_To do_:
Below are the records; give again exactly the line with "bands 0.06 eV", the line with "bands 0.30 eV", and each line that lies between them, and nothing besides.

Saved entries
——
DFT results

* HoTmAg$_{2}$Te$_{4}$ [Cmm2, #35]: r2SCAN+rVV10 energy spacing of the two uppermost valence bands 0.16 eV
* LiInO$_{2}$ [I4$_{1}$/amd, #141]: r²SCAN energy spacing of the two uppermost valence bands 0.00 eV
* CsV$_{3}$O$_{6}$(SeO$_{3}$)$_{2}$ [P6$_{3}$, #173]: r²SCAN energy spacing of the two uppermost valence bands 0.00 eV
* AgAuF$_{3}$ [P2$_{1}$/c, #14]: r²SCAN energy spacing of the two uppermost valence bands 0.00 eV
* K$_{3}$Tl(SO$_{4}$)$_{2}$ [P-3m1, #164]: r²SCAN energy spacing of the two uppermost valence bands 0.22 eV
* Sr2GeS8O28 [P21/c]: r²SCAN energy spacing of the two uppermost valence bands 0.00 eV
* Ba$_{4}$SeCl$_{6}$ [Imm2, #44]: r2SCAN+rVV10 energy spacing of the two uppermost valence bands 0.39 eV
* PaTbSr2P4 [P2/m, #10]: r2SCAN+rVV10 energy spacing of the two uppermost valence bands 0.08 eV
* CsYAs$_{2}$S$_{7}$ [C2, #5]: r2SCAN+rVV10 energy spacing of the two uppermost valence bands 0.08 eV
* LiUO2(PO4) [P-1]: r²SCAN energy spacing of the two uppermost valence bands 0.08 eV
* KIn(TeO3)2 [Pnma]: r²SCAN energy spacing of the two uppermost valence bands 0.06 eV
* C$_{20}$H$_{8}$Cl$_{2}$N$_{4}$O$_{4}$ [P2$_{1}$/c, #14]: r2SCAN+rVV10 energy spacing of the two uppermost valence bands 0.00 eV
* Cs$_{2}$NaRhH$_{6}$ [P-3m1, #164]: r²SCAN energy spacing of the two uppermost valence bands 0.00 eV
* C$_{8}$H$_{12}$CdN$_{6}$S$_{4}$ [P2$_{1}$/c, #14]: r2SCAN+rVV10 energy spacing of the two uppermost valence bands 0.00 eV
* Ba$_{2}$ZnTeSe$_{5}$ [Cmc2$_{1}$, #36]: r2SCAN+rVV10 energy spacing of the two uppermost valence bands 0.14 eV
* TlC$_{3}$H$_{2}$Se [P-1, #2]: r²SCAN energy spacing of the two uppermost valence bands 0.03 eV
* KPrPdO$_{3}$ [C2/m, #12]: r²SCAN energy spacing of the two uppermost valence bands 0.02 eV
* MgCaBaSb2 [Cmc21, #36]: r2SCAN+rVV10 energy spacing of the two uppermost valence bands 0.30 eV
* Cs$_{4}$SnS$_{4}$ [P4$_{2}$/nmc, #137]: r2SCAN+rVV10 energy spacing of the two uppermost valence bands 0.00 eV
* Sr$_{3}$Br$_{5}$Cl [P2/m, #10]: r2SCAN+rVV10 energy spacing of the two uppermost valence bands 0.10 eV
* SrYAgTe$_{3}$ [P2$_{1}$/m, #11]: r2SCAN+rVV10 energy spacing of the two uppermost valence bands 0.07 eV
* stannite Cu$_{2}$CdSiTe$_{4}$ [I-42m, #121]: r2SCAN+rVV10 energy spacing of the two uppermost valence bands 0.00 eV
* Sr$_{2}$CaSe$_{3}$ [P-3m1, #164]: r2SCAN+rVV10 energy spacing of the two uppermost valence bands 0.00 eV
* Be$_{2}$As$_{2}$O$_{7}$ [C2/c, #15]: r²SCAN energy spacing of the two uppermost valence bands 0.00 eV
——
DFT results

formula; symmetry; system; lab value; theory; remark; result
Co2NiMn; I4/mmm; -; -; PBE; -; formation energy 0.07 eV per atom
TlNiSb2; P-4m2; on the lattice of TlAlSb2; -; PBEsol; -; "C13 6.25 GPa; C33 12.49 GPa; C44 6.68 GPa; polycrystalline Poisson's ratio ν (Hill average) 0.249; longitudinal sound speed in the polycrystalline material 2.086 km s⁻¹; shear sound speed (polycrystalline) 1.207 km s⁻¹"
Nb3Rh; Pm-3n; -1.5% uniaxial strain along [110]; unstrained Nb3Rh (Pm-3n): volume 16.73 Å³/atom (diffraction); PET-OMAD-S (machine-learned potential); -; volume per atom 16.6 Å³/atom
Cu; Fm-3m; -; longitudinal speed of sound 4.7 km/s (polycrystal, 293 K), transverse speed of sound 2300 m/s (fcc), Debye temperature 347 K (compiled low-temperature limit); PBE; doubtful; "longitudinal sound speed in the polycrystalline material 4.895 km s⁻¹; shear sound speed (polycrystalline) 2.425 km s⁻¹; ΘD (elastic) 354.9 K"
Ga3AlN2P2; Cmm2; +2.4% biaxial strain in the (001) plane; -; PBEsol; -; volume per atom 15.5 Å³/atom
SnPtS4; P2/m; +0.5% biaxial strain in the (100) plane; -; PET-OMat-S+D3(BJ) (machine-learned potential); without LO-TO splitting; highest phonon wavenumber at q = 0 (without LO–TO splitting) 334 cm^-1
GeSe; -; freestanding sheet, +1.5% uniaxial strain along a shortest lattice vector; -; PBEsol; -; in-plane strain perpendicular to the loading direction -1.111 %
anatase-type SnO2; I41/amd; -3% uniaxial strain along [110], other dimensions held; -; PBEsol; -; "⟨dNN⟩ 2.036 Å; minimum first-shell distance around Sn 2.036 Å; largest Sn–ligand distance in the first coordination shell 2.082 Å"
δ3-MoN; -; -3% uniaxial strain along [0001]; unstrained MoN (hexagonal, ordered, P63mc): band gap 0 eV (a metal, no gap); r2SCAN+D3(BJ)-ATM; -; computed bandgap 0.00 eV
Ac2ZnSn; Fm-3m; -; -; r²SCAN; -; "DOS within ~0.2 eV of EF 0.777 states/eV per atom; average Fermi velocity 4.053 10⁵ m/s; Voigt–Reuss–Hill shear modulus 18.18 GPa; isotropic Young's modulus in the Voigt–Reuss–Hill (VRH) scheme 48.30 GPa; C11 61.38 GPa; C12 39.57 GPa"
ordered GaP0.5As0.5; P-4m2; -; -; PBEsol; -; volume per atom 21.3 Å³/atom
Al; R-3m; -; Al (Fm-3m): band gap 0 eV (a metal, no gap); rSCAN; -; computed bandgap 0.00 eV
——
_Response area_:
* KIn(TeO3)2 [Pnma]: r²SCAN energy spacing of the two uppermost valence bands 0.06 eV
* C$_{20}$H$_{8}$Cl$_{2}$N$_{4}$O$_{4}$ [P2$_{1}$/c, #14]: r2SCAN+rVV10 energy spacing of the two uppermost valence bands 0.00 eV
* Cs$_{2}$NaRhH$_{6}$ [P-3m1, #164]: r²SCAN energy spacing of the two uppermost valence bands 0.00 eV
* C$_{8}$H$_{12}$CdN$_{6}$S$_{4}$ [P2$_{1}$/c, #14]: r2SCAN+rVV10 energy spacing of the two uppermost valence bands 0.00 eV
* Ba$_{2}$ZnTeSe$_{5}$ [Cmc2$_{1}$, #36]: r2SCAN+rVV10 energy spacing of the two uppermost valence bands 0.14 eV
* TlC$_{3}$H$_{2}$Se [P-1, #2]: r²SCAN energy spacing of the two uppermost valence bands 0.03 eV
* KPrPdO$_{3}$ [C2/m, #12]: r²SCAN energy spacing of the two uppermost valence bands 0.02 eV
* MgCaBaSb2 [Cmc21, #36]: r2SCAN+rVV10 energy spacing of the two uppermost valence bands 0.30 eV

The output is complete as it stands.